Picture of Joy Wagner, LMFT-IT

Joy Wagner, LMFT-IT

Relationships during the Holidays

Relationships during the holiday can be both very special and close as well as very stressful, disconnecting. There are so many traditions and memories that at times you can feel overwhelmed. How can you develop the ability to deal with the stress and busyness as well as enjoy the special traditions and time spent with loved ones? Here are some ideas:

#1 Practice self-care. I know I talk about self-care a lot, but this is a time when people can get so stressed and even burned out. Self-care looks different for each person. For one person, it might be taking a hot bath and for another it might be exercising for 30 minutes. Self-care should feel like it releases some tension and is rejuvenating. You might feel like you have nurtured yourself. It can be something that you do for 10 minutes (breathing or meditating) or just a day of not doing extra stuff for people (saying “no”). Depending on your personality, you might want to try to avoid things that take a lot of time or money because then you are less likely to do it and if you do it, you might have guilt for being too indulgent. No matter how you do self-care, it is a benefit to your relationship with yourself and therefore a benefit to your relationship to others. You have more to give when you take care of yourself first.

#2 Pay attention to your stress levels. There are so many things about the holidays that can create extra stress. If you are an introvert or an anxious person, then having all the gatherings can really elevate your stress. Being around family members that you have unresolved issues with can be stressful. Navigating the expectations of the holidays including feeling like you have a responsibility to make it special for other people or that other people expect certain things of you can also add pounds of stress. If you notice you are tight in your jaw, shoulders, forehead, etc., it might be time to do some reflection and deep breathing. Reflect on what is the source of your stress. Maybe saying no to some of the lower priority events is a good idea. Maybe you need to examine what you are expecting of yourself or what you think others are expecting. Is there a way to let go of those expectations or shift them into something more realistic? Ask close friends or loved ones what they think and maybe they can offer some insights. Refer to suggestion #1 (self-care) to deal with the stress. If you have a loved one who is stressed and overwhelmed see if you can offer some support.

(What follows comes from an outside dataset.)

Computed values

With HSE06 on r2SCAN geometries, we obtain for a Zn atom (bonded to 4 O; 3.28 Å from the defect) at interstitial H (charge -1; as H on metal; nearest metals In at 1.9 Å, In at 2.0 Å, Zn at 3.3 Å, Zn at 3.3 Å and Ga at 3.3 Å) in amorphous form of InGaZnO$_4$ (remark: such values missed their lab check; a learned potential made the glass; usually not the lowest form at this charge; the sign means little, as η is near 1) a ⁶⁷Zn quadrupolar coupling constant C_Q of -9.2 MHz.

With r²SCAN, we obtain for a Zn atom (bonded to 4 O; 3.07 Å from the defect) at interstitial H (charge -1; as H on metal; nearest metals Zn at 1.7 Å, In at 1.8 Å, In at 3.1 Å, Zn at 3.1 Å and In at 3.3 Å) in amorphous indium zinc oxide with an atomic In:Zn ratio of 1:1 (remark: such values missed their lab check; a learned potential made the glass; usually not the lowest form at this charge; includes a lasting rearrangement of the glass; the sign means little, as η is near 1) a ⁶⁷Zn quadrupolar coupling constant C_Q of -17.1 MHz and an EFG asymmetry parameter η of 0.97.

#3 In with the new and out with the old. Traditions are a wonderful part of the holidays and every family does it a little different. Make sure the traditions are serving the purpose of bringing the family together rather than causing undue stress and irritation. Maybe when you were a kid, those big family dinners where Grandma or Mom cooked some amazing food was the tradition. Now, it falls on you and it is a huge stress. It is okay to change the tradition to one where everyone brings something, or everyone participates in some way. Talk to your family and see if there are ways to tweak the traditions so they fit your lives better. Sometimes the weight of the holidays falls too much on one person. Make sure that everyone gets to participate in making the holidays special.

#4 Appreciation. With all the things to do, it can be very easy to miss the opportunity of appreciating the people and enjoying the wonder of the holidays. Try to be more aware of things you are grateful for. Appreciate the people around you and the little things they do, especially the commonplace things they do. The true wonder of the holidays is the love and kindness that flows from those around you. There is a beauty that goes beyond decorations. Watch for it and enjoy it.

I hope everyone has a wonderful holiday season in whatever way you celebrate. Take care of yourselves and each other. Slow down, smell the evergreen, and taste a snowflake. Hug each other, be generous and kind.